Unless sufficient rain falls over the summer, growers who do not have access to well water are plum out of luck. Unfortunately, any rain will also carry debris from the burned and eroded landscape. But so far, rain is a scarce commodity.
As monsoon season gets underway, afternoon clouds drooping with pregnant black bellies rally in the sky. By evening they dissipate in a big tease, inviting the ever-fat cockroaches to play. If rain does come, will it fall in the traditional nourishing showers that revive the greenery and recharge the aquifers?
Or, will it drown the land in unimaginable quantities like it did to the south on the Texas/Coahuila border last month?
Remember Little Katrina? The deluge that flooded southern New Mexico, El Paso and Ciudad Juarez back in 2006?
The crazy climate is the big story this year. Sudden wind bursts and dust storms pound the land, bend trees, snap branches and trigger power outages. Dust devils seem to be more frequent, jumping out of the desert and into the paths of startled motorists.
On the evening of July 1, campers at Elephant Butte, the depleted reservoir that waters the farmland of the Paso del Norte borderland, reportedly escaped injury when they were whipped by furious wind, screaming hail and a “funnel cloud” that hinted of a tornado.
Does all this represent an especially nasty but ultimately passing season, or is it the new normal?
Last week, the Obama administration released a plan to reduce carbon emissions and begin turning back the tide of climate change. In a prescient weekly address delivered the day before 19 Arizona firefighters lost their lives to one of the great infernos of 2013, the President repeated the urgency of his plan.

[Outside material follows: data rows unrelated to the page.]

Relaxed structures: SrCuBiS3

One point defect at a time was put into SrCuBiS3: S vacancy (6-fold site); Cu-on-Sr antisite; Bi vacancy. The perfect cell has 36 atoms. Its lattice was held, and the atoms relaxed.

SrCuBiS3 (Cmcm), relaxed in r2SCAN+rVV10:
{"group": "Cmcm", "cell": {"a": 3.977, "b": 12.913, "c": 10.425}, "sites": [["Bi", "4a", 0, 0, 0], ["Cu", "4c", 0, 0.4689, 0.75], ["S", "4c", 0, 0.076, 0.75], ["S", "8f", 0, 0.3573, 0.5709], ["Sr", "4c", 0, 0.2517, 0.25]]}

A neutral S vacancy (6-fold site) in SrCuBiS3 (Cmcm), 36-atom cell, relaxed in r2SCAN:
{"group": "Amm2", "cell": {"a": 10.488, "b": 11.981, "c": 13.013}, "sites": [["Bi", "4c", 0.2135, 0, 0.3262], ["Bi", "8f", 0.2542, 0.1675, 0.8323], ["Cu", "2a", 0, 0, 0.8678], ["Cu", "2b", 0.5, 0, 0.8043], ["Cu", "4d", 0, 0.1719, 0.3697], ["Cu", "4e", 0.5, 0.1611, 0.3015], ["S", "2b", 0.5, 0, 0.403], ["S", "4c", 0.1753, 0, 0.9796], ["S", "4c", 0.321, 0, 0.6935], ["S", "4d", 0, 0.1688, 0.7593], ["S", "4e", 0.5, 0.1648, 0.9113], ["S", "8f", 0.1762, 0.162, 0.4732], ["S", "8f", 0.3196, 0.1722, 0.1911], ["Sr", "2a", 0, 0, 0.589], ["Sr", "2b", 0.5, 0, 0.0894], ["Sr", "4d", 0, 0.1686, 0.0843], ["Sr", "4e", 0.5, 0.1627, 0.5757]]}

A neutral S vacancy (6-fold site) in SrCuBiS3 (Cmcm), 36-atom cell, relaxed in PBEsol:
{"group": "Amm2", "cell": {"a": 10.401, "b": 11.84, "c": 12.789}, "sites": [["Bi", "4c", 0.2144, 0, 0.3243], ["Bi", "8f", 0.2534, 0.1672, 0.8332], ["Cu", "2a", 0, 0, 0.8673], ["Cu", "2b", 0.5, 0, 0.8035], ["Cu", "4d", 0, 0.1749, 0.3708], ["Cu", "4e", 0.5, 0.1667, 0.3018], ["S", "2b", 0.5, 0, 0.3997], ["S", "4c", 0.1755, 0, 0.9818], ["S", "4c", 0.321, 0, 0.6907], ["S", "4d", 0, 0.1675, 0.7595], ["S", "4e", 0.5, 0.1647, 0.9113], ["S", "8f", 0.1769, 0.1623, 0.4756], ["S", "8f", 0.3192, 0.1714, 0.1888], ["Sr", "2a", 0, 0, 0.5876], ["Sr", "2b", 0.5, 0, 0.0909], ["Sr", "4d", 0, 0.1682, 0.0859], ["Sr", "4e", 0.5, 0.1622, 0.5754]]}

A neutral S vacancy (6-fold site) in SrCuBiS3 (Cmcm), 36-atom cell, relaxed in r2SCAN+rVV10:
{"group": "Amm2", "cell": {"a": 10.425, "b": 11.931, "c": 12.913}, "sites": [["Bi", "4c", 0.2136, 0, 0.3255], ["Bi", "8f", 0.2539, 0.1674, 0.8327], ["Cu", "2a", 0, 0, 0.8685], ["Cu", "2b", 0.5, 0, 0.8033], ["Cu", "4d", 0, 0.1714, 0.3705], ["Cu", "4e", 0.5, 0.1627, 0.3006], ["S", "2b", 0.5, 0, 0.4012], ["S", "4c", 0.1765, 0, 0.9812], ["S", "4c", 0.3199, 0, 0.6918], ["S", "4d", 0, 0.1685, 0.76], ["S", "4e", 0.5, 0.1647, 0.9111], ["S", "8f", 0.1775, 0.162, 0.4746], ["S", "8f", 0.3184, 0.1722, 0.1894], ["Sr", "2a", 0, 0, 0.5895], ["Sr", "2b", 0.5, 0, 0.0892], ["Sr", "4d", 0, 0.1683, 0.0859], ["Sr", "4e", 0.5, 0.1624, 0.5752]]}

A neutral Cu-on-Sr antisite in SrCuBiS3 (Cmcm), 36-atom cell, spin-polarized, relaxed in r2SCAN:
{"group": "Amm2", "cell": {"a": 10.488, "b": 11.981, "c": 13.013}, "sites": [["Bi", "4c", 0.2494, 0, 0.3287], ["Bi", "8f", 0.246, 0.1649, 0.8364], ["Cu", "2a", 0, 0, 0.4898], ["Cu", "2a", 0, 0, 0.8696], ["Cu", "2b", 0.5, 0, 0.8129], ["Cu", "4d", 0, 0.1806, 0.3607], ["Cu", "4e", 0.5, 0.1685, 0.3056], ["S", "2a", 0, 0, 0.2492], ["S", "2b", 0.5, 0, 0.4095], ["S", "4c", 0.1782, 0, 0.9803], ["S", "4c", 0.3227, 0, 0.7041], ["S", "4d", 0, 0.1624, 0.7599], ["S", "4e", 0.5, 0.1698, 0.9158], ["S", "8f", 0.1639, 0.1462, 0.4782], ["S", "8f", 0.3224, 0.1729, 0.1926], ["Sr", "2b", 0.5, 0, 0.0837], ["Sr", "4d", 0, 0.176, 0.0872], ["Sr", "4e", 0.5, 0.1643, 0.5862]]}

A neutral Cu-on-Sr antisite in SrCuBiS3 (Cmcm), 36-atom cell, spin-polarized, relaxed in PBEsol:
{"group": "Amm2", "cell": {"a": 10.401, "b": 11.84, "c": 12.789}, "sites": [["Bi", "4c", 0.2503, 0, 0.3276], ["Bi", "8f", 0.2456, 0.166, 0.8382], ["Cu", "2a", 0, 0, 0.4879], ["Cu", "2a", 0, 0, 0.8706], ["Cu", "2b", 0.5, 0, 0.8128], ["Cu", "4d", 0, 0.1766, 0.3579], ["Cu", "4e", 0.5, 0.1687, 0.3054], ["S", "2a", 0, 0, 0.2489], ["S", "2b", 0.5, 0, 0.409], ["S", "4c", 0.1783, 0, 0.9837], ["S", "4c", 0.322, 0, 0.7023], ["S", "4d", 0, 0.1617, 0.7595], ["S", "4e", 0.5, 0.17, 0.9159], ["S", "8f", 0.1638, 0.1463, 0.4802], ["S", "8f", 0.3223, 0.1727, 0.1903], ["Sr", "2b", 0.5, 0, 0.0838], ["Sr", "4d", 0, 0.1764, 0.0865], ["Sr", "4e", 0.5, 0.1634, 0.5873]]}

A neutral Cu-on-Sr antisite in SrCuBiS3 (Cmcm), 36-atom cell, spin-polarized, relaxed in r2SCAN+rVV10:
{"group": "Amm2", "cell": {"a": 10.425, "b": 11.931, "c": 12.913}, "sites": [["Bi", "4c", 0.2496, 0, 0.3285], ["Bi", "8f", 0.2459, 0.1652, 0.8367], ["Cu", "2a", 0, 0, 0.4927], ["Cu", "2a", 0, 0, 0.8701], ["Cu", "2b", 0.5, 0, 0.8119], ["Cu", "4d", 0, 0.1791, 0.3605], ["Cu", "4e", 0.5, 0.1685, 0.3047], ["S", "2a", 0, 0, 0.2498], ["S", "2b", 0.5, 0, 0.4091], ["S", "4c", 0.1792, 0, 0.9819], ["S", "4c", 0.3213, 0, 0.7025], ["S", "4d", 0, 0.162, 0.7595], ["S", "4e", 0.5, 0.1699, 0.9153], ["S", "8f", 0.1649, 0.1465, 0.48], ["S", "8f", 0.3212, 0.1726, 0.191], ["Sr", "2b", 0.5, 0, 0.0832], ["Sr", "4d", 0, 0.1758, 0.0872], ["Sr", "4e", 0.5, 0.1638, 0.5859]]}

A neutral Bi vacancy in SrCuBiS3 (Cmcm), 36-atom cell, spin-polarized, relaxed in r2SCAN:
{"group": "C2/m", "cell": {"a": 13.013, "b": 11.981, "c": 10.488, "beta": 90.0}, "sites": [["Bi", "2c", 0, 0, 0.5], ["Bi", "4g", 0, 0.3274, 0], ["Bi", "4h", 0, 0.3352, 0.5], ["Cu", "4i", 0.0296, 0.5, 0.2483], ["Cu", "8j", 0.0304, 0.1496, 0.233], ["S", "4i", 0.0742, 0, 0.7517], ["S", "4i", 0.1404, 0.5, 0.4253], ["S", "4i", 0.1425, 0.5, 0.0706], ["S", "8j", 0.0766, 0.3339, 0.7498], ["S", "8j", 0.1367, 0.1653, 0.412], ["S", "8j", 0.142, 0.1743, 0.0707], ["Sr", "4i", 0.2488, 0.5, 0.7817], ["Sr", "8j", 0.2476, 0.165, 0.7631]]}

A neutral Bi vacancy in SrCuBiS3 (Cmcm), 36-atom cell, spin-polarized, relaxed in PBEsol (doubtful):
{"group": "C2/m", "cell": {"a": 12.789, "b": 11.84, "c": 10.401, "beta": 90.0}, "sites": [["Bi", "2c", 0, 0, 0.5], ["Bi", "4g", 0, 0.3264, 0], ["Bi", "4h", 0, 0.3342, 0.5], ["Cu", "4i", 0.0322, 0.5, 0.2472], ["Cu", "8j", 0.0325, 0.1628, 0.2369], ["S", "4i", 0.0609, 0, 0.7584], ["S", "4i", 0.1444, 0.5, 0.0694], ["S", "4i", 0.1449, 0.5, 0.4245], ["S", "8j", 0.0743, 0.3343, 0.7493], ["S", "8j", 0.1412, 0.1673, 0.4214], ["S", "8j", 0.1483, 0.1752, 0.0701], ["Sr", "4i", 0.2464, 0, 0.2288], ["Sr", "8j", 0.2426, 0.1631, 0.7614]]}

A neutral Bi vacancy in SrCuBiS3 (Cmcm), 36-atom cell, spin-polarized, relaxed in r2SCAN+rVV10:
{"group": "C2/m", "cell": {"a": 12.913, "b": 11.931, "c": 10.425, "beta": 90.0}, "sites": [["Bi", "2c", 0, 0, 0.5], ["Bi", "4g", 0, 0.3255, 0], ["Bi", "4h", 0, 0.3341, 0.5], ["Cu", "4i", 0.0321, 0.5, 0.2471], ["Cu", "8j", 0.0334, 0.1569, 0.2364], ["S", "4i", 0.0648, 0, 0.7579], ["S", "4i", 0.1429, 0.5, 0.0687], ["S", "4i", 0.1431, 0.5, 0.4255], ["S", "8j", 0.0747, 0.3338, 0.7494], ["S", "8j", 0.1402, 0.1669, 0.4209], ["S", "8j", 0.1455, 0.1735, 0.0687], ["Sr", "4i", 0.2495, 0, 0.2267], ["Sr", "8j", 0.2442, 0.1639, 0.7625]]}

“Those who already feel the effects of a changing climate don’t have time to deny it-they’re busy dealing with it. The firefighters who brave longer wildfire seasons. The farmers who see crops wilted one year, and washed away the next. Western families worried about water that’s drying up,” Obama said.
“The cost of these events can be measured in lost lives and livelihoods, lost homes and businesses, and hundreds of billions of dollars in emergency services and disaster relief. And Americans across the country are already paying the price of inaction in higher food costs, insurance premiums, and the tab for rebuilding.”
In a world dizzied and dazzled by the ever-changing news cycle and the latest electronic toy, Obama’s weekend address didn’t get much play. But as the summer of 2013 grimly illustrates, the President’s words were certainly some of the most important ones coming from the White House, leaving aside for now debates over policy particulars and strategic directions.
“The question is not whether we need to act,” Obama declared. “The question is whether we will have the courage to act before it’s too late.”
For the moment, though, much of Washington is heeding the sounds of other pipers, as Nero’s symphony cranks into overdrive.
Have a great Fourth of July holiday break!